▶ [Your objective] Find the line in the entries below that contains "Experiment gives TlMoO2(PO4)". Repeat it exactly, and every line after it through the line that contains "At the r2SCAN+rVV10 level, Tl2Mn2InSe6".

(Stored data)
+++

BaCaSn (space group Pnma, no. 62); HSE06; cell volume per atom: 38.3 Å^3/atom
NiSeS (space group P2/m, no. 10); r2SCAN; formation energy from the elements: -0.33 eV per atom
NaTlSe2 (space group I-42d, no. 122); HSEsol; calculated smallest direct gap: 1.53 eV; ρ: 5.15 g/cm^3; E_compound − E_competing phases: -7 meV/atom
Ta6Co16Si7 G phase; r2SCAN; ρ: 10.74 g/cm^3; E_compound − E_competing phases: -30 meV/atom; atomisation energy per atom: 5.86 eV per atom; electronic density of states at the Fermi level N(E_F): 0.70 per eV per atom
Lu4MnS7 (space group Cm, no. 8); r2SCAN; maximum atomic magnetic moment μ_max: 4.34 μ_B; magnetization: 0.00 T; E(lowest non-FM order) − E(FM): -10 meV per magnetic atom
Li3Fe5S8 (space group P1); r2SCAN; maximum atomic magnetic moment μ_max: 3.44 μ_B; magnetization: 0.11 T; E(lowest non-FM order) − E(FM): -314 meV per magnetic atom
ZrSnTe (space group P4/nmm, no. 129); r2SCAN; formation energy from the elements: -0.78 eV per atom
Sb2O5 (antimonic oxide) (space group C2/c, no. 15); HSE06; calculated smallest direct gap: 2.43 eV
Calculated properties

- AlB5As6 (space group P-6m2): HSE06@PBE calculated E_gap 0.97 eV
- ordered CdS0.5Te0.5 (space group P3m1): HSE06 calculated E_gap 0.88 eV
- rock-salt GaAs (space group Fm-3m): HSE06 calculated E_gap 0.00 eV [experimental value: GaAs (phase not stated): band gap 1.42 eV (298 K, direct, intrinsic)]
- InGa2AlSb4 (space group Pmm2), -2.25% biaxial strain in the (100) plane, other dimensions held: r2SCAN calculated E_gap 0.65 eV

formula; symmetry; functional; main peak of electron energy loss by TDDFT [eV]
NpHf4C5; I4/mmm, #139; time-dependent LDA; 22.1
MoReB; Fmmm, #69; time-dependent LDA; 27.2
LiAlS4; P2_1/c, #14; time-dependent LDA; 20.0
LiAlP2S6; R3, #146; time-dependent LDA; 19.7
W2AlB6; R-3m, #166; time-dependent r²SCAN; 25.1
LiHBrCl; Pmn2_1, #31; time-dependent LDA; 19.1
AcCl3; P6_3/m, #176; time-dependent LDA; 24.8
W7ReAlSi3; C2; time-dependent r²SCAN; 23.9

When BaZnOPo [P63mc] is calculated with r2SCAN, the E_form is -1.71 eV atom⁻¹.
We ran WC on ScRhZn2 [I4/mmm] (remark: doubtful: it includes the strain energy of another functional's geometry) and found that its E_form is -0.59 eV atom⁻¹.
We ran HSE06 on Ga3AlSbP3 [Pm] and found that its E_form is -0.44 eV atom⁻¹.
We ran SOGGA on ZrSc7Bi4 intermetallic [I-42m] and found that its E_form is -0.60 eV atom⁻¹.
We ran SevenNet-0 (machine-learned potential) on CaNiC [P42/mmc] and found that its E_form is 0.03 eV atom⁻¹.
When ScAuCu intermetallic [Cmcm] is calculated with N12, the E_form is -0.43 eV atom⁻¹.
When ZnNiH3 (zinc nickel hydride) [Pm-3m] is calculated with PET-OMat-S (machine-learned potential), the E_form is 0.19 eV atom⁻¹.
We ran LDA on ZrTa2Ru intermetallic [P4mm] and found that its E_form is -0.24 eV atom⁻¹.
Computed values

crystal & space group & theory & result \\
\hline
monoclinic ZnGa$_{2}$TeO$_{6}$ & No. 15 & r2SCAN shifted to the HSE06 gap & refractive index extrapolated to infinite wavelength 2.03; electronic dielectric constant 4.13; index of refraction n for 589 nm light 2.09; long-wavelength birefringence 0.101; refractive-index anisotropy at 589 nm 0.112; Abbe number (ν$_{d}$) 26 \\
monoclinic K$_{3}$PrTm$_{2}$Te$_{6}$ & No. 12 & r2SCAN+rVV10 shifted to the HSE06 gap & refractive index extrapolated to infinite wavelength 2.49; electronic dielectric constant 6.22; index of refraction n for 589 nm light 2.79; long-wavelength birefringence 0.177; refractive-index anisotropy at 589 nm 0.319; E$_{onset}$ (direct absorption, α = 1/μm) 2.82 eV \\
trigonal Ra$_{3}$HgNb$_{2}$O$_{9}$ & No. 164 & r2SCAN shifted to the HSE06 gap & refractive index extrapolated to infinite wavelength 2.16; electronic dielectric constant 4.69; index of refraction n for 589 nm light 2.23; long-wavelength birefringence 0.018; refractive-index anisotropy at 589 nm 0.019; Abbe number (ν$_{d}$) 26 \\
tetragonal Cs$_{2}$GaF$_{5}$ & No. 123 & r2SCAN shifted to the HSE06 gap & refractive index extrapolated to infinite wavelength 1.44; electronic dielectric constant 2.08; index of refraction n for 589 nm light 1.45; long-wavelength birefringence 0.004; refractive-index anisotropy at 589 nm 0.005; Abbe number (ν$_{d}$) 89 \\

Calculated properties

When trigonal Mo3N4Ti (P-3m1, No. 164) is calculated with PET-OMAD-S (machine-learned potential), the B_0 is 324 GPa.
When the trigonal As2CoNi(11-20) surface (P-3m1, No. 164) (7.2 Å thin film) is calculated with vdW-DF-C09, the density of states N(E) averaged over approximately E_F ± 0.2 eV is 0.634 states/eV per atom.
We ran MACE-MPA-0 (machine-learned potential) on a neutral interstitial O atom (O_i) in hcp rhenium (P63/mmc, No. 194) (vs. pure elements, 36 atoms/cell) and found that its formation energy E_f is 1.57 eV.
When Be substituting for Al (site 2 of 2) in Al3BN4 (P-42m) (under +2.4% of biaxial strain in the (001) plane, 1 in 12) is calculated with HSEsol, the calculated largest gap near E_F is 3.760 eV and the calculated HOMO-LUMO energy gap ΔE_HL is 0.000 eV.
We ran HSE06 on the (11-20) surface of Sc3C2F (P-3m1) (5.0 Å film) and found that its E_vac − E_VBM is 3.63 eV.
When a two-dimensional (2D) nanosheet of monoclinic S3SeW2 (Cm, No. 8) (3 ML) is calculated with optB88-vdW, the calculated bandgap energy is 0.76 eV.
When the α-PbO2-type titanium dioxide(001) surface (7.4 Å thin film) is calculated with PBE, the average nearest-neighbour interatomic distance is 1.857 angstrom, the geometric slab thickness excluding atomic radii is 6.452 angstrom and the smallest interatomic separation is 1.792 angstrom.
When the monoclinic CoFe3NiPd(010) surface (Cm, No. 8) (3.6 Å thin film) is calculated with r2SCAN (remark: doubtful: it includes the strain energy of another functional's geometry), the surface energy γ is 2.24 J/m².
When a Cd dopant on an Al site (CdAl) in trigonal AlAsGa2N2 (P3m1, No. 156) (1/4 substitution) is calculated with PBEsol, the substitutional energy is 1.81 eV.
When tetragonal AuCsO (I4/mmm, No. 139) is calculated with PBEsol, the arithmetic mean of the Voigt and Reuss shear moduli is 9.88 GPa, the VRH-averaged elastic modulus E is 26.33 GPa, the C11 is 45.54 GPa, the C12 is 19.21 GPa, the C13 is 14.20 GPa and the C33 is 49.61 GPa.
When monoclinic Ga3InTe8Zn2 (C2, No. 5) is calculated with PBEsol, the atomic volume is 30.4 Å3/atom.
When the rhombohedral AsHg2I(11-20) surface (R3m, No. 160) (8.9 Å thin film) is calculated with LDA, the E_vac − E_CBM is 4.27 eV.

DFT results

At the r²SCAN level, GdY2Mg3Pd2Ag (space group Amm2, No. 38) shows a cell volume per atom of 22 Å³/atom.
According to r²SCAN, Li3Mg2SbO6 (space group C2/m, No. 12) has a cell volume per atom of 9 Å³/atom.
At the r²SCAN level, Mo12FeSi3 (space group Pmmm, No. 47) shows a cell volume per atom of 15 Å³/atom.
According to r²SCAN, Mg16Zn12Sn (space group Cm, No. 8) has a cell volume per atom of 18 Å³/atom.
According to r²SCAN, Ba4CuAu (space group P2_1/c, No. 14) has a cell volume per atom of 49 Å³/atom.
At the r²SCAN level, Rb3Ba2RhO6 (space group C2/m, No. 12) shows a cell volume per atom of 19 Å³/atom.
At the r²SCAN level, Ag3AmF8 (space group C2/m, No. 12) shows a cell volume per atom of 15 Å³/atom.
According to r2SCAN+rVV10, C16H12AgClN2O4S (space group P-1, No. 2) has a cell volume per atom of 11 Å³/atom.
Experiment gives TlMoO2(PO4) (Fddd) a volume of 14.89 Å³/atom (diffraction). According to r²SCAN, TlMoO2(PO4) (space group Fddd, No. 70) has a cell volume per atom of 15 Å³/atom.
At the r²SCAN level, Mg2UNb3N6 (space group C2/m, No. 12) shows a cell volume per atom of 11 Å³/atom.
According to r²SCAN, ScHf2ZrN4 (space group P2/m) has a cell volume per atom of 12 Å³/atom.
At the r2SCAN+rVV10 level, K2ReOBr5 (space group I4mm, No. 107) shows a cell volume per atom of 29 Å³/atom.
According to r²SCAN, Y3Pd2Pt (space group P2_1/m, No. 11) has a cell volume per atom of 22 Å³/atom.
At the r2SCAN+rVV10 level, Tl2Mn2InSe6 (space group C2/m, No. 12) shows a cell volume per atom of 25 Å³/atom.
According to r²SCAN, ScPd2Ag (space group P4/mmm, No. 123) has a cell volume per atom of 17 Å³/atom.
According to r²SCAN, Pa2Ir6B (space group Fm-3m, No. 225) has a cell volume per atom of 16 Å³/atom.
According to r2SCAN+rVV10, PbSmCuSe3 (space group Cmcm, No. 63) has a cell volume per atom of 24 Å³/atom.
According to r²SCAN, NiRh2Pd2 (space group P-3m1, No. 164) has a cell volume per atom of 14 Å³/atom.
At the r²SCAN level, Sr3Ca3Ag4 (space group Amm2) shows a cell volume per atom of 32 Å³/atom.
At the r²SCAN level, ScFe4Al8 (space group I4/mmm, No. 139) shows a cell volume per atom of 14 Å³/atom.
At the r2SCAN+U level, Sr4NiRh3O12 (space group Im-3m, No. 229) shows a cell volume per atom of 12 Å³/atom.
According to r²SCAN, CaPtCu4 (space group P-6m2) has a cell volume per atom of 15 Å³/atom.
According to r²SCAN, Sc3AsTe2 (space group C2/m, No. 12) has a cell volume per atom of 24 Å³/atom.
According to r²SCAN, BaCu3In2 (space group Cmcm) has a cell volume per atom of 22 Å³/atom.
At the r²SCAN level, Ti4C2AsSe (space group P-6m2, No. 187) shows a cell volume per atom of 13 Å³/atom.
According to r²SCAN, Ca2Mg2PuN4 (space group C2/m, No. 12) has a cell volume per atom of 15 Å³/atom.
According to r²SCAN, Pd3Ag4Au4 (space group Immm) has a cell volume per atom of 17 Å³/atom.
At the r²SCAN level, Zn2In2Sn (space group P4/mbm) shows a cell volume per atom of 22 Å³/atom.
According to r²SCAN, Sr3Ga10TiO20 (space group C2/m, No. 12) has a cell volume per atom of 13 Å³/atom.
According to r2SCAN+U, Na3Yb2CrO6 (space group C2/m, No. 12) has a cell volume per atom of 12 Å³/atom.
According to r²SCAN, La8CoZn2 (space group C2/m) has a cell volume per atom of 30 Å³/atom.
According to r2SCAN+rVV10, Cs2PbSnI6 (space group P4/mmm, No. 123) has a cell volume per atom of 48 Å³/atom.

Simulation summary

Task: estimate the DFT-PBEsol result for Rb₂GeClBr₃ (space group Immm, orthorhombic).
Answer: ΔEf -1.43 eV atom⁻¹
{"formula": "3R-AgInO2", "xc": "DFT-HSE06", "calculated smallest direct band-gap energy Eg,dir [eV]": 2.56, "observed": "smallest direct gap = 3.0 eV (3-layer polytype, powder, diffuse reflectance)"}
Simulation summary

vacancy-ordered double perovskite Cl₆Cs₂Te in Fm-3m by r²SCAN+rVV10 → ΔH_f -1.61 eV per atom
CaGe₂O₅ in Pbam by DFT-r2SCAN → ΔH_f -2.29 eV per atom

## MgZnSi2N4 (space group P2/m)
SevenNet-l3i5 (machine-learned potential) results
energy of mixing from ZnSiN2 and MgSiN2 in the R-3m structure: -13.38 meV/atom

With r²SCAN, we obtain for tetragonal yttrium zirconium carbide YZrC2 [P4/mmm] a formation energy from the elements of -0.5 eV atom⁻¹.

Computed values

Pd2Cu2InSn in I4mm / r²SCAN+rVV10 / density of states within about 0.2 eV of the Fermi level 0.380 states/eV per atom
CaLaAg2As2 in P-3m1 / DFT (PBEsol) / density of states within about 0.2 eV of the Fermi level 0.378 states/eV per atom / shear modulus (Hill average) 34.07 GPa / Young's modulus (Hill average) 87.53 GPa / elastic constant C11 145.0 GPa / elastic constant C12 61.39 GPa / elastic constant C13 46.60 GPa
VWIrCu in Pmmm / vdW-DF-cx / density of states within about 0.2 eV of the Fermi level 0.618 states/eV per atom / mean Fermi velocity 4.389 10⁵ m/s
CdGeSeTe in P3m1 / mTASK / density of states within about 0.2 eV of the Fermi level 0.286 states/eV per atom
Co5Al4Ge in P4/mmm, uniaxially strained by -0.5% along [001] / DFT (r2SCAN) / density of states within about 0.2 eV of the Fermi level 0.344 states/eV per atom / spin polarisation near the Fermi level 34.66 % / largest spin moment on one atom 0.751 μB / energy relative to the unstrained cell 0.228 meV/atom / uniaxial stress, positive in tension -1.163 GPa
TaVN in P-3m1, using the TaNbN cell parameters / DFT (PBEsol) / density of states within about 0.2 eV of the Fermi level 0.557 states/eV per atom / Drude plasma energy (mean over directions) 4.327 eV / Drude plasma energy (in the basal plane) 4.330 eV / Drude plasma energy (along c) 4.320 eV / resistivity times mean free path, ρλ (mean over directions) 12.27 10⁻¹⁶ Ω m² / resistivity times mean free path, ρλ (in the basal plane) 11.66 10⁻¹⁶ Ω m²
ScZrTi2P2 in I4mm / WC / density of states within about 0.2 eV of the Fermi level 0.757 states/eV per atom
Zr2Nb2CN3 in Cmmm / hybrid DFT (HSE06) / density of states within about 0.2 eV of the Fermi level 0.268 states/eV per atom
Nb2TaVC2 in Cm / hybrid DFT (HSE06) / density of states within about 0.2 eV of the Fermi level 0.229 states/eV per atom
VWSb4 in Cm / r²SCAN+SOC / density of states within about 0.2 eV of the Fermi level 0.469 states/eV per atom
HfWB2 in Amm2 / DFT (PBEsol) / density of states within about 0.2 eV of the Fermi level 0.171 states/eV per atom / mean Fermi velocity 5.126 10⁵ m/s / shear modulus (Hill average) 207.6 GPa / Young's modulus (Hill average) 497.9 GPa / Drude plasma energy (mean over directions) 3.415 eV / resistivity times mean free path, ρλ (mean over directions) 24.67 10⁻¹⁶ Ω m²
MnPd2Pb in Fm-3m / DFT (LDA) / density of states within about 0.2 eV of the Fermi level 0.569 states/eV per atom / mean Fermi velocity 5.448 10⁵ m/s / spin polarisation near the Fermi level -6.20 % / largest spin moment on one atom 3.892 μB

+++

▶ [Result below]
Experiment gives TlMoO2(PO4) (Fddd) a volume of 14.89 Å³/atom (diffraction). According to r²SCAN, TlMoO2(PO4) (space group Fddd, No. 70) has a cell volume per atom of 15 Å³/atom.
At the r²SCAN level, Mg2UNb3N6 (space group C2/m, No. 12) shows a cell volume per atom of 11 Å³/atom.
According to r²SCAN, ScHf2ZrN4 (space group P2/m) has a cell volume per atom of 12 Å³/atom.
At the r2SCAN+rVV10 level, K2ReOBr5 (space group I4mm, No. 107) shows a cell volume per atom of 29 Å³/atom.
According to r²SCAN, Y3Pd2Pt (space group P2_1/m, No. 11) has a cell volume per atom of 22 Å³/atom.
At the r2SCAN+rVV10 level, Tl2Mn2InSe6 (space group C2/m, No. 12) shows a cell volume per atom of 25 Å³/atom.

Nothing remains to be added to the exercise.